GE is currently focusing on integrating its software applications with its equipment, with Culbert saying the conglomerate is concentrating on embedding software into the likes of aircraft engines, using the copious amounts of data created to run equipment more efficiently.
"We're putting that technology all over our equipment and this is going to be a big differentiator for us over the next decade," he said.
"We don't worry about being disrupted by two guys in a garage building a new aircraft engine because there's billions of dollars of R&D that goes into that, but we worry about two guys in a garage building software that makes our engines run more efficiently and then we lose control of the hardware."

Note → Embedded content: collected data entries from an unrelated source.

First-principles data

compound & space group & case & functional & result \\
\hline
AuAg (11-20) surface & R-3m & film 5.9 angstroms in thickness & PBE & mean nearest-neighbour distance 2.818 angstrom; slab thickness between the outermost nuclei 4.292 angstrom; shortest interatomic distance 2.786 angstrom \\
RbAuS (100) surface & Cmcm & film 6.6 angstroms in thickness & PBEsol & mean nearest-neighbour distance 2.624 angstrom; slab thickness between the outermost nuclei 3.498 angstrom; shortest interatomic distance 2.310 angstrom \\
CdHgSeTe (11-20) surface & P3m1 & film 8.9 angstroms in thickness & PBEsol & mean nearest-neighbour distance 2.646 angstrom; slab thickness between the outermost nuclei 7.447 angstrom; shortest interatomic distance 2.575 angstrom \\
Ti2SiGe3 & C2 & (100) surface, 8.6 Å film & PBEsol & mean nearest-neighbour distance 2.566 angstrom; slab thickness between the outermost nuclei 6.764 angstrom; shortest interatomic distance 2.517 angstrom \\
alpha-Bi2Pd & C2/m & (010) surface, 4.3 Å film & PBE & mean nearest-neighbour distance 2.708 angstrom; slab thickness between the outermost nuclei 3.216 angstrom; shortest interatomic distance 2.680 angstrom \\
C54 titanium disilicide (100) surface & Fddd & film 6.0 angstroms in thickness & PBEsol & mean nearest-neighbour distance 2.469 angstrom; slab thickness between the outermost nuclei 4.678 angstrom; shortest interatomic distance 2.433 angstrom \\
ScGaN2 & R-3m & (10-10) surface, 4.5 Å film & PBE & mean nearest-neighbour distance 1.943 angstrom; slab thickness between the outermost nuclei 4.473 angstrom; shortest interatomic distance 1.769 angstrom \\
TeSe (100) surface & C2 & film 22.3 angstroms in thickness & PBEsol & mean nearest-neighbour distance 2.617 angstrom; slab thickness between the outermost nuclei 20.34 angstrom; shortest interatomic distance 2.534 angstrom \\
SrCo2As2 (101) surface & I4/mmm & film 11.3 angstroms in thickness & PBE & mean nearest-neighbour distance 2.458 angstrom; slab thickness between the outermost nuclei 10.22 angstrom; shortest interatomic distance 2.224 angstrom \\
ordered GaAs0.4Sb0.6 (11-20) surface & R3m & film 6.3 angstroms in thickness & PBEsol & mean nearest-neighbour distance 2.551 angstrom; slab thickness between the outermost nuclei 4.905 angstrom; shortest interatomic distance 2.441 angstrom \\
Ti2CN (11-20) surface & R-3m & film 7.5 angstroms in thickness & r2SCAN & mean nearest-neighbour distance 2.050 angstrom; slab thickness between the outermost nuclei 6.093 angstrom; shortest interatomic distance 1.992 angstrom \\
B2 TiZn (110) surface & - & film 6.6 angstroms in thickness & PBEsol & mean nearest-neighbour distance 2.662 angstrom; slab thickness between the outermost nuclei 4.471 angstrom; shortest interatomic distance 2.638 angstrom \\
Mn2CoNiP2 (100) surface & Pmn21 & film 6.8 angstroms in thickness & PBEsol & mean nearest-neighbour distance 2.224 angstrom; slab thickness between the outermost nuclei 5.307 angstrom; shortest interatomic distance 2.140 angstrom \\
WMn (010) surface & Cmmm & film 10.7 angstroms in thickness & PBEsol & mean nearest-neighbour distance 2.543 angstrom; slab thickness between the outermost nuclei 8.570 angstrom; shortest interatomic distance 2.529 angstrom \\
BNbO4 & I41/amd & (110) surface, 8.9 Å film & PBE & mean nearest-neighbour distance 1.575 angstrom; slab thickness between the outermost nuclei 8.433 angstrom; shortest interatomic distance 1.461 angstrom \\
NiAl (nickel monoaluminide) & C2/m & (100) facet, film 5.3 angstroms in thickness & r2SCAN & mean nearest-neighbour distance 2.434 angstrom; slab thickness between the outermost nuclei 3.699 angstrom; shortest interatomic distance 2.359 angstrom \\
MgAl & R-3m & (10-10) surface, 4.4 Å film & PBE & mean nearest-neighbour distance 2.886 angstrom; slab thickness between the outermost nuclei 3.389 angstrom; shortest interatomic distance 2.876 angstrom \\
zinc blende magnesium selenide (110) surface & - & film 16.8 angstroms in thickness & r2SCAN & mean nearest-neighbour distance 2.539 angstrom; slab thickness between the outermost nuclei 14.96 angstrom; shortest interatomic distance 2.486 angstrom \\
MgPtO2 (11-20) surface & R-3m & film 5.9 angstroms in thickness & PBE & mean nearest-neighbour distance 1.950 angstrom; slab thickness between the outermost nuclei 4.592 angstrom; shortest interatomic distance 1.911 angstrom \\
HfRu & - & (110)-oriented slab, thickness of about 11 Å, with substitution of the outermost Hf by Be & PBEsol & mean nearest-neighbour distance 2.505 angstrom; vertical distance between the top and bottom atoms 8.523 angstrom; nearest-neighbour distance from a substitution site to the rest of the slab 2.361 angstrom \\
ZrTi2N3 (001) surface & Immm & film 4.6 angstroms in thickness & PBE & mean nearest-neighbour distance 2.130 angstrom; slab thickness between the outermost nuclei 3.130 angstrom; shortest interatomic distance 2.061 angstrom \\
BeO (beryllium oxide) & P42/mnm & (001) facet, film 12.1 angstroms in thickness & PBEsol & mean nearest-neighbour distance 1.592 angstrom; slab thickness between the outermost nuclei 10.73 angstrom; shortest interatomic distance 1.557 angstrom \\
rutile tin dioxide (100) surface & - & film 4.8 angstroms in thickness & PBEsol & mean nearest-neighbour distance 2.010 angstrom; slab thickness between the outermost nuclei 4.445 angstrom; shortest interatomic distance 2.004 angstrom \\
BaPbSn2O6 (100) surface & I-42m & film 5.8 angstroms in thickness & PBE & mean nearest-neighbour distance 2.117 angstrom; slab thickness between the outermost nuclei 4.828 angstrom; shortest interatomic distance 1.943 angstrom \\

According to Culbert, GE has spent a lot of time thinking about the culture of its organisation.
"[We ask ourselves] are we fast, are we agile, are we nimble, are we too slow, are we being bureaucratic, are our decision making processes too burdensome, are we risk averse," he said.
"We've got a lot of cultural processes that we've got to invest in to enable us to be able to compete with the startup community and the entrepreneurial community that are in many respects our natural enemy. That's what we think a lot about."
Collaboration between industry, academia, and startups is also something GE has taken a shining to, with Culbert saying the company has been collaborating more recently than it ever used to.
"It used to be the case that when you were a big company like ours, you thought that the best ideas were always within the four corners of your organisation. We no longer think that way," he said.
"We now look to collaborate with big companies, with organisations such as CSIRO and Data61. We look at partnering with the startup community, with universities, research centres, because we know that the best ideas don't just live within our company."
Last year, the conglomerate formed GE Digital, a unit combining its various technology efforts, with a focus on the Internet of Things market.
Headed by Bill Ruh, the creation of GE Digital is likely to be more of a threat to the likes of IBM and large analytics players, with GE anticipating it to become a top 10 software company by 2020.
Earlier this month, GE's new Power Services business signed an agreement to deploy advanced robotic inspection tools to inspect Alinta Energy's gas-fired power plants in Australia and New Zealand.
Under the agreement, GE's Robotic Inspection Tool and TurboRotoscan Technologies will alert the utility provider to potential generator issues, responsible for inspecting 19 generators manufactured by GE, Alstom, Mitsubishi, and Brush at seven of Alinta Energy's plants in the region.